If humor is an index of a society's capacity for self-criticism - and the confidence that self-criticism presupposes - then it is not coincidental that the American media's most immediate reaction to 9/11 was a temporary joke moratorium on programs like the ''Tonight Show with Jay Leno.'' It is to America's credit that before long Leno's groaners resumed and computer-altered photos of Osama bin Laden posing next to Bert from ''Sesame Street'' appeared on the Internet. It certainly does not say much for the sophistication of the anti-American demonstrators in Pakistan that they downloaded these very images and used them on placards.
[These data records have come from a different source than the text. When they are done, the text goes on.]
* LaTaVGe2 [I-4m2]: r2SCAN plasma frequency 1.75 eV, rms Fermi velocity 2.11 ×10⁵ m/s, resistivity times mean free path 40.0 ×10⁻¹⁶ Ω m², lowest plasma frequency 1.33 eV, highest plasma frequency 1.92 eV, resistivity times mean free path along best axis 35.8 ×10⁻¹⁶ Ω m²
* Ti12PtIn3 [P4/mmm]: r2SCAN plasma frequency 2.09 eV, rms Fermi velocity 2.51 ×10⁵ m/s, resistivity times mean free path 30.0 ×10⁻¹⁶ Ω m², lowest plasma frequency 1.37 eV, highest plasma frequency 2.38 eV, resistivity times mean free path along best axis 23.6 ×10⁻¹⁶ Ω m²
* Ag7MnF12 [P-1, triclinic]: r2SCAN+U plasma frequency 0.26 eV, rms Fermi velocity 0.70 ×10⁵ m/s, resistivity times mean free path 564 ×10⁻¹⁶ Ω m², lowest plasma frequency 0.12 eV, highest plasma frequency 0.36 eV, resistivity times mean free path along best axis 302 ×10⁻¹⁶ Ω m²
* Sr2Bi4Sb [Fmmm, orthorhombic]: r2SCAN+rVV10 plasma frequency 5.75 eV, rms Fermi velocity 9.38 ×10⁵ m/s, resistivity times mean free path 14.6 ×10⁻¹⁶ Ω m², lowest plasma frequency 4.83 eV, highest plasma frequency 6.17 eV, resistivity times mean free path along best axis 12.7 ×10⁻¹⁶ Ω m²
* PrSi2 [I41/amd]: r2SCAN plasma frequency 5.46 eV, rms Fermi velocity 7.31 ×10⁵ m/s, resistivity times mean free path 13.0 ×10⁻¹⁶ Ω m², lowest plasma frequency 5.20 eV, highest plasma frequency 5.59 eV, resistivity times mean free path along best axis 12.5 ×10⁻¹⁶ Ω m²
* CaPd5Ge2 [Immm, orthorhombic]: r2SCAN plasma frequency 4.27 eV, rms Fermi velocity 5.57 ×10⁵ m/s, resistivity times mean free path 16.1 ×10⁻¹⁶ Ω m², lowest plasma frequency 3.09 eV, highest plasma frequency 5.75 eV, resistivity times mean free path along best axis 9.20 ×10⁻¹⁶ Ω m²
* Pd6InSb [P4/mmm, tetragonal]: r2SCAN plasma frequency 2.53 eV, rms Fermi velocity 5.25 ×10⁵ m/s, resistivity times mean free path 43.0 ×10⁻¹⁶ Ω m², lowest plasma frequency 2.45 eV, highest plasma frequency 2.57 eV, resistivity times mean free path along best axis 41.9 ×10⁻¹⁶ Ω m²
* Ni7Si2Sb [I4/mmm, tetragonal]: r2SCAN plasma frequency 4.18 eV, rms Fermi velocity 4.20 ×10⁵ m/s, resistivity times mean free path 12.7 ×10⁻¹⁶ Ω m², lowest plasma frequency 4.14 eV, highest plasma frequency 4.20 eV, resistivity times mean free path along best axis 12.3 ×10⁻¹⁶ Ω m²
* MgHfAu2 [Fm-3m, cubic]: r2SCAN plasma frequency 6.17 eV, rms Fermi velocity 7.46 ×10⁵ m/s, resistivity times mean free path 10.5 ×10⁻¹⁶ Ω m²
* YAgAl3 [I-4m2]: r2SCAN plasma frequency 4.09 eV, rms Fermi velocity 7.78 ×10⁵ m/s, resistivity times mean free path 24.3 ×10⁻¹⁶ Ω m², lowest plasma frequency 3.13 eV, highest plasma frequency 4.49 eV, resistivity times mean free path along best axis 21.5 ×10⁻¹⁶ Ω m²
* CaFe2SiC [Cmcm, orthorhombic]: r2SCAN plasma frequency 2.44 eV, rms Fermi velocity 2.58 ×10⁵ m/s, resistivity times mean free path 24.3 ×10⁻¹⁶ Ω m², lowest plasma frequency 1.33 eV, highest plasma frequency 3.22 eV, resistivity times mean free path along best axis 14.7 ×10⁻¹⁶ Ω m²
* SrPd4Al8 [I4/mmm, tetragonal]: r2SCAN plasma frequency 4.49 eV, rms Fermi velocity 7.39 ×10⁵ m/s, resistivity times mean free path 18.9 ×10⁻¹⁶ Ω m², lowest plasma frequency 3.84 eV, highest plasma frequency 4.78 eV, resistivity times mean free path along best axis 17.2 ×10⁻¹⁶ Ω m²
* Mn2Co5GeB2 [P4/mbm]: r2SCAN plasma frequency 2.72 eV, rms Fermi velocity 2.47 ×10⁵ m/s, resistivity times mean free path 17.9 ×10⁻¹⁶ Ω m², lowest plasma frequency 2.21 eV, highest plasma frequency 3.52 eV, resistivity times mean free path along best axis 10.9 ×10⁻¹⁶ Ω m²
* V4Co2Ir3 [C2/m, monoclinic]: r2SCAN plasma frequency 3.08 eV, rms Fermi velocity 2.41 ×10⁵ m/s, resistivity times mean free path 14.3 ×10⁻¹⁶ Ω m², lowest plasma frequency 2.29 eV, highest plasma frequency 3.94 eV, resistivity times mean free path along best axis 8.69 ×10⁻¹⁶ Ω m²
* LaCu2InSi [P4/nmm]: r2SCAN plasma frequency 4.98 eV, rms Fermi velocity 6.78 ×10⁵ m/s, resistivity times mean free path 14.9 ×10⁻¹⁶ Ω m², lowest plasma frequency 4.37 eV, highest plasma frequency 5.25 eV, resistivity times mean free path along best axis 13.4 ×10⁻¹⁶ Ω m²
* TaPd5Al2 [I4/mmm, tetragonal]: r2SCAN plasma frequency 3.49 eV, rms Fermi velocity 4.07 ×10⁵ m/s, resistivity times mean free path 18.6 ×10⁻¹⁶ Ω m², lowest plasma frequency 2.31 eV, highest plasma frequency 3.95 eV, resistivity times mean free path along best axis 13.8 ×10⁻¹⁶ Ω m²
* Au3Sn4 [C2/m, monoclinic]: r2SCAN plasma frequency 6.26 eV, rms Fermi velocity 10.2 ×10⁵ m/s, resistivity times mean free path 13.8 ×10⁻¹⁶ Ω m², lowest plasma frequency 5.41 eV, highest plasma frequency 6.66 eV, resistivity times mean free path along best axis 12.2 ×10⁻¹⁶ Ω m²
* Sc4Ir7Ge6 [Im-3m]: r2SCAN plasma frequency 2.58 eV, rms Fermi velocity 3.23 ×10⁵ m/s, resistivity times mean free path 25.4 ×10⁻¹⁶ Ω m²
* Nb3Cu3C [Fd-3m, cubic]: r2SCAN plasma frequency 3.27 eV, rms Fermi velocity 3.48 ×10⁵ m/s, resistivity times mean free path 16.3 ×10⁻¹⁶ Ω m²
* Zr3Ti2In3 [P63/mcm, hexagonal]: r2SCAN plasma frequency 1.94 eV, rms Fermi velocity 2.26 ×10⁵ m/s, resistivity times mean free path 31.9 ×10⁻¹⁶ Ω m², lowest plasma frequency 1.59 eV, highest plasma frequency 2.49 eV, resistivity times mean free path along best axis 21.1 ×10⁻¹⁶ Ω m²
* SrRh2Ge [Cmcm, orthorhombic]: r2SCAN plasma frequency 1.70 eV, rms Fermi velocity 3.42 ×10⁵ m/s, resistivity times mean free path 64.3 ×10⁻¹⁶ Ω m², lowest plasma frequency 1.40 eV, highest plasma frequency 1.85 eV, resistivity times mean free path along best axis 54.9 ×10⁻¹⁶ Ω m²
* Ca3Cu8Zn [R3m, rhombohedral]: r2SCAN plasma frequency 3.73 eV, rms Fermi velocity 4.30 ×10⁵ m/s, resistivity times mean free path 17.1 ×10⁻¹⁶ Ω m², lowest plasma frequency 3.25 eV, highest plasma frequency 4.55 eV, resistivity times mean free path along best axis 12.6 ×10⁻¹⁶ Ω m²
* PtCu4Zn5 [P4/mmm]: r2SCAN plasma frequency 7.68 eV, rms Fermi velocity 11.2 ×10⁵ m/s, resistivity times mean free path 9.81 ×10⁻¹⁶ Ω m², lowest plasma frequency 7.33 eV, highest plasma frequency 7.85 eV, resistivity times mean free path along best axis 9.14 ×10⁻¹⁶ Ω m²
* MgAg2Al [Fm-3m]: r2SCAN plasma frequency 7.64 eV, rms Fermi velocity 13.7 ×10⁵ m/s, resistivity times mean free path 11.6 ×10⁻¹⁶ Ω m²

Um, Leno doing jokes about bin Laden says nothing about America's capacity to use humour as self-criticism. And when a comic did try to do actual jokes about 911 as a form of criticism (Bill Maher's comments about the US being cowards for dropping bombs from planes rather than flying them into buildings) he lost his job and the show got axed.

Anyway, saying the the left lacks a sense of humour is about as compelling as saying America lacks a sense of irony. Neither accusation can be sustained. I know a lot of lefties who can spend hours laughing at George W. Bush, Dick Cheney and even Rush Limbaugh (and even, sometimes, during the bits where he's trying to be funny). As to Americans lacking irony: well, what could be more ironic than a nation that prides itself on its rugged individualism, its frontier spirit, its can-do resourcefulness and its tolerance of diversity, and that is also the place where every olive on every supermarket shelf is already pitted, where every movie has a happy ending, where hamburgers are produced with communist comformity, and where Paul Wellstone was considered a radical lefty?

Monday, November 11, 2002


I don't know who nominated me, but thank you to whomever it was that submitted this site to the MSNBC "Best of the blogs". I'm really glad they mentioned my nomination of Jeff Cooper too. And, to make it a fun night all round, I notice they mention another Australian site, this one from the Gold Coast:

"This weblog was primarily built as a research site for Communication & Cyber Theory at Griffith University, Gold Coast, Australia, and will continue as a research and fact gathering blog about the phenomenon that is weblogging."

Ah, those communication departments, putting the meta into everything.

Speaking of new listings, one worth checking out is De Spectaculis

It's new and anonymous, but it sounds like the owner has an interesting job:

That's what I do: conflict context analysis. Using my field's jargon, we call it "Peace and Conflict Impact Analysis" (PCIA--the "Peace" was added after people decided the acronym might not be appropriate. Seriously). I do analysis of contexts and potential impacts on the conflict. I also teach others how to do it. I'd link to some of the tools, but most of the ones available on the web are simply not practical. Don't worry, I'll get around to a fuller discussion someday.

I look forward to it. I'm almost tempted to apply for work.